The Outlook of Data Engineering
Perhaps this metaphysical quality is due to the fact that data engineering is a developing discipline. These professionals are akin to plumbers, building sound data infrastructure pipelines while keeping them well-maintained and unclogged. The work can make a big impact, and also comes along with some intellectual questions.
“You’re constantly defining the meaning of data: What is useful and what isn’t for your intended audience,” said Magpayo. “You have to figure out when it’s broken, what it means to be broken, and justify how you know it’s broken.”
Determining the best way to define, use and view a set of data for users is a surprisingly profound exercise. In practice, Smarter Sorting harnesses data to provide guidance for manufacturing, moving, marketing, selling and handling products throughout the supply chain. It’s a complex system to sort, but the impacts are tangible for both retailers and manufacturers. With properly harnessed data, more waste can be diverted from landfills, more donations can be made to charity and more compliance infractions can be avoided.
Built In Colorado checked in with Magpayo for more insights into the pondersome nature of a career in data science.
What led you to a career as a data engineer?
My career took twists and turns to get to this point. I started as a developer and was interested in databases. I almost became a database administrator when I decided to join a startup in a software engineer role. Not long after the IT systems director moved on, I became responsible for running our data center on top of my developer duties. This naturally led to my next roles in DevOps and finally as a principal engineer at Smarter Sorting.
At every role I’ve been in I’ve had to gather and present data in many different ways: what features recorded the most time spent on our social media platform, metadata from most watched videos on our platform, the chemical makeup of a product. I had never set out to be a data engineer explicitly; my diverse path just happened to get me here.

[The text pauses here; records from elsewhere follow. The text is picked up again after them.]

First-principles data

Crystal  Space group  System  Theory  Result
trigonal Mg3Sb2  -  temperature: 900, bands: hse06, carriers: holes, doping: 19  r²SCAN's bands fitted to HSE06's (with spin-orbit coupling)  HSE06+SOC band gap of the bands used 0.48 eV
B1 HfN  -  -  the Boltzmann equation for a metal (r²SCAN, scaled by Ziman's formula, with PBEsol's spin-orbit correction)  r2SCAN Ziman electron-phonon resistivity at 77 K, SOC-corrected where applicable 2.31 micro-ohm cm
Ho3SnTe2  #12  -  optB86b-vdW  volumetric mass density 8.38 g/cm3; energy relative to competing phases -10 meV atom⁻¹; density of states at the Fermi level 0.32 per eV per atom
PrMgTl  P-62m  -  DFT (r2SCAN)  volumetric mass density 7.42 g/cm3; energy relative to competing phases -66 meV atom⁻¹; density of states at the Fermi level 0.11 per eV per atom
PET-MAD-S 1.6 (machine-learned potential) predicts that CdHg₃Zn₂Te₆ [No. 156] (remark: without LO-TO splitting) has an ω_max(Γ) of 186 1/cm.
DFT-PBEsol predicts that SnCSi [No. 44] has an atomic volume of 17.0 A^3/atom.
r2SCAN+rVV10 gives PbZnSSe [No. 186] (pressurized to 2 GPa) a relative volume variation of -3.950 %.
DFT (LDA) predicts that Ni₄CuAgAl₆ [No. 12] has an electronic DOS in a window of about ±0.4 eV centered on the Fermi energy of 0.313 states/eV per atom.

Describe a project you’re working on right now. What is challenging about it?
Currently, I’m working on getting data from all our disparate sources into a Snowflake warehouse. A lot of our applications were built with different data stores, such as PostgreSQL and MongoDB. We’re also trying to pull in data from third-party sources such as Stripe, HubSpot, and product aggregators like GS1 and 1WorldSync. The short-term goal is to get all of our data into one location for analysis. The long-term goal is to use this data to build what we call product intelligence, where we better understand the chemical and physical attributes of consumer products.
This is a challenging feat because there is often equivalent data repeated in different data sources, but it is viewed in different ways. More challenging is running into data that does not have standard formats. Parsers need to be continually refined and broken data needs to be identified quickly. Those two parts alone can make data engineering feel like a continual game of cat and mouse, but being able to provide the proper underlying data is key to the overall goals of Smarter Sorting: to help retailers and brands better make, market and move consumer products.
It can feel like a continual game of cat and mouse, but being able to provide the proper underlying data is key.”
What are the key technical skills that you use most often during your workday?
Scripting is the technical skill I probably use the most; shell scripting in particular. Many of the utilities available in most shells, such as awk, grep and sed, go a long way to getting data formatted properly.
After that, Python and SQL are important for doing extract, transform and load data integration and understanding how to store data in a database or data warehouse. Having a solid understanding of cloud services allows you to come up with different ways of presenting data to your stakeholders, whether it’s traditional databases, NoSQL databases, or CSV or TSV hosted on cloud storage.